Document segment START

Is the City’s General Fund on the Hook for the Bonds Or Isn’t It?

At the third “Open House” on the arena deal on Saturday morning, March 23rd, at the Pannell Community Center, citizen journalist and blogger Isaac Gonzalez asked city manager John Shirey whether the city’s general fund was liable for repayment of the bonds. Shirey gave a distinctly vague answer: “The city is responsible for the bonds, but not technically.” EOS President Craig Powell then asked Shirey a follow-up question: “Do you expect that the city will be asked to execute an express guaranty of payment of the bonds.” At that point, Shirey called upon city attorney James Sanchez to provide an answer. Sanchez answered in a similarly vague fashion, “The city has some ultimate responsibility for payment of the bonds [italics added].”

Nine hours later, the city staff report was issued. On page 8, it states as follows: “The revenue bonds would not be a debt obligation of the City [italics added].”

We are very troubled by city staff’s less than candid response to a critical, straightforward question: Is the city’s general fund at risk if there is a default on the bonds or is it not? The city council should insist upon a straight answer to this vital question before proceeding further.

Document segment END

According to the text about the arena bonds, on which page of the city staff report does the statement about the revenue bonds not being a debt obligation of the City appear?

Source data START

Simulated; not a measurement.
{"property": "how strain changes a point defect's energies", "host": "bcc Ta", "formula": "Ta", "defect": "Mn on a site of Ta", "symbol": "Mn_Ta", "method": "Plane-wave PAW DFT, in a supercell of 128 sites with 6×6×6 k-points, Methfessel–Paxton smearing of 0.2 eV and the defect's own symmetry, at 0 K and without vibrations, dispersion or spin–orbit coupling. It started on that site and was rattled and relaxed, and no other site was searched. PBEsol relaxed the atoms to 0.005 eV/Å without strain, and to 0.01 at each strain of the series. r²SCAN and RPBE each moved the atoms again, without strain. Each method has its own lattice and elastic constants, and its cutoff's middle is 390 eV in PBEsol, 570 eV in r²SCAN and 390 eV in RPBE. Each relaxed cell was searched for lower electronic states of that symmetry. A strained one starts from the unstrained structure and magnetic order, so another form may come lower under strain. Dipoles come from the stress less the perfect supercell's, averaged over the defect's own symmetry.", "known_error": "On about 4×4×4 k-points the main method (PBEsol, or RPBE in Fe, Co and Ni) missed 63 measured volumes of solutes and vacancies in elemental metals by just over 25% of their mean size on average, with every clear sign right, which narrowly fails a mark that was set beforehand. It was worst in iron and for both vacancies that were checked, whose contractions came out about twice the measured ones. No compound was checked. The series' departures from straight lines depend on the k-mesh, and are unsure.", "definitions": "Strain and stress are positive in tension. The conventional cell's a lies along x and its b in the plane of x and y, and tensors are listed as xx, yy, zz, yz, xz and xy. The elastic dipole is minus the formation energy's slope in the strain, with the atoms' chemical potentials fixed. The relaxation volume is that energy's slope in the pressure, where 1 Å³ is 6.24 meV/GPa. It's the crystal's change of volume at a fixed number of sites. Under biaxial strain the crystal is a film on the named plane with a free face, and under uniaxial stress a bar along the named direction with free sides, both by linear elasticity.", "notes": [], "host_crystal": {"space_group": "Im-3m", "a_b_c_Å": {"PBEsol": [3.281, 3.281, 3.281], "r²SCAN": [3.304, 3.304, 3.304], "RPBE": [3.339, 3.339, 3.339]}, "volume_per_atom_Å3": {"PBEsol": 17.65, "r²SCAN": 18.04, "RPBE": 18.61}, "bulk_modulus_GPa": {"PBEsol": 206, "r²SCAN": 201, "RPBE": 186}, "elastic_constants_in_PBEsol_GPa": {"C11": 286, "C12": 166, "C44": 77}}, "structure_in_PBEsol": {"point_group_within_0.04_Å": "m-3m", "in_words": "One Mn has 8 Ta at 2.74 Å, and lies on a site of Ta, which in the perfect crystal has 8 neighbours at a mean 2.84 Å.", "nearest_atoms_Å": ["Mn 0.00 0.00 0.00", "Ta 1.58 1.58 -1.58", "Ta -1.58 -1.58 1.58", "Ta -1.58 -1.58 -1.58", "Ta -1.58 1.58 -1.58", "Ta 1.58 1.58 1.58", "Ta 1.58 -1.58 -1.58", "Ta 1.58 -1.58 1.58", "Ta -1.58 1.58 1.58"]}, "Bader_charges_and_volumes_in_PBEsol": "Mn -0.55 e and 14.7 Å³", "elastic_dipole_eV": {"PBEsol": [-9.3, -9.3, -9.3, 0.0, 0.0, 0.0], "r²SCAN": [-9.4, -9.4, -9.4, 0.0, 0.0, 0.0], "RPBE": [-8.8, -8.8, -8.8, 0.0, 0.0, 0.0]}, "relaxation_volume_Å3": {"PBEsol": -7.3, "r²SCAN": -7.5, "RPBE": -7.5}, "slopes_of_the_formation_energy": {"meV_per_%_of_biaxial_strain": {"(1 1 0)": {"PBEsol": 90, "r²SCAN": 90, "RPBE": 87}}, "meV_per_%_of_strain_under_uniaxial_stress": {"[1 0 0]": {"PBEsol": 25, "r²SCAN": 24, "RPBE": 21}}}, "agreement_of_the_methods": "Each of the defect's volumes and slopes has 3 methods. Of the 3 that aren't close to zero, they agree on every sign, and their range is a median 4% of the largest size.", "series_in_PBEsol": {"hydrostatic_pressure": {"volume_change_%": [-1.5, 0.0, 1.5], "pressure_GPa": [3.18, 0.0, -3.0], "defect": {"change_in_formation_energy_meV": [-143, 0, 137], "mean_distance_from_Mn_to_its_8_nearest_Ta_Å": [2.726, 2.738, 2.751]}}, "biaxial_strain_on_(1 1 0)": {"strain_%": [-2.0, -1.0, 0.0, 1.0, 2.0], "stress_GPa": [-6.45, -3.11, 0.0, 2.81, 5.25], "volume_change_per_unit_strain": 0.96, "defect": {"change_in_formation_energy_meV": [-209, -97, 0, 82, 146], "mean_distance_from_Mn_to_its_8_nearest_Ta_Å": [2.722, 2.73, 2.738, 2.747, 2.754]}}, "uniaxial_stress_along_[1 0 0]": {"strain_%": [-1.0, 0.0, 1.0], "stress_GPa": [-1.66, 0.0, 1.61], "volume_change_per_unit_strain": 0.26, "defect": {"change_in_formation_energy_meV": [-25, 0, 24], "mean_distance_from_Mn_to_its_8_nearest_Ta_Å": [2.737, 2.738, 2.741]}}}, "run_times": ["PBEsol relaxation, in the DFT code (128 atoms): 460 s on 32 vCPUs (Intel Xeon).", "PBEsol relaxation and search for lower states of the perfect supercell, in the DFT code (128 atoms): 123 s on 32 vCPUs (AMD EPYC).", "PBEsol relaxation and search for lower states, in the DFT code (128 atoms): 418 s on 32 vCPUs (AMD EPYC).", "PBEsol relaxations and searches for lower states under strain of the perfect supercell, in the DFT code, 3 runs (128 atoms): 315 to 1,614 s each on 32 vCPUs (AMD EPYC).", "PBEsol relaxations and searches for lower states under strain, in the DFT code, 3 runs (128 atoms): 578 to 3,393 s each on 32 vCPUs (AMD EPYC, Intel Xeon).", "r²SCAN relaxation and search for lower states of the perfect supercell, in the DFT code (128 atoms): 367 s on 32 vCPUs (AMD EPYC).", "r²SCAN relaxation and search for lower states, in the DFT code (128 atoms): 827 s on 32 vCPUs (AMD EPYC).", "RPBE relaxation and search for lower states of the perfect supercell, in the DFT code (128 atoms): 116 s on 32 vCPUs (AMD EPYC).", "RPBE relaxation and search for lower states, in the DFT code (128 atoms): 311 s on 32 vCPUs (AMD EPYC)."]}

Source data END

**Result of the task**:
Page 8.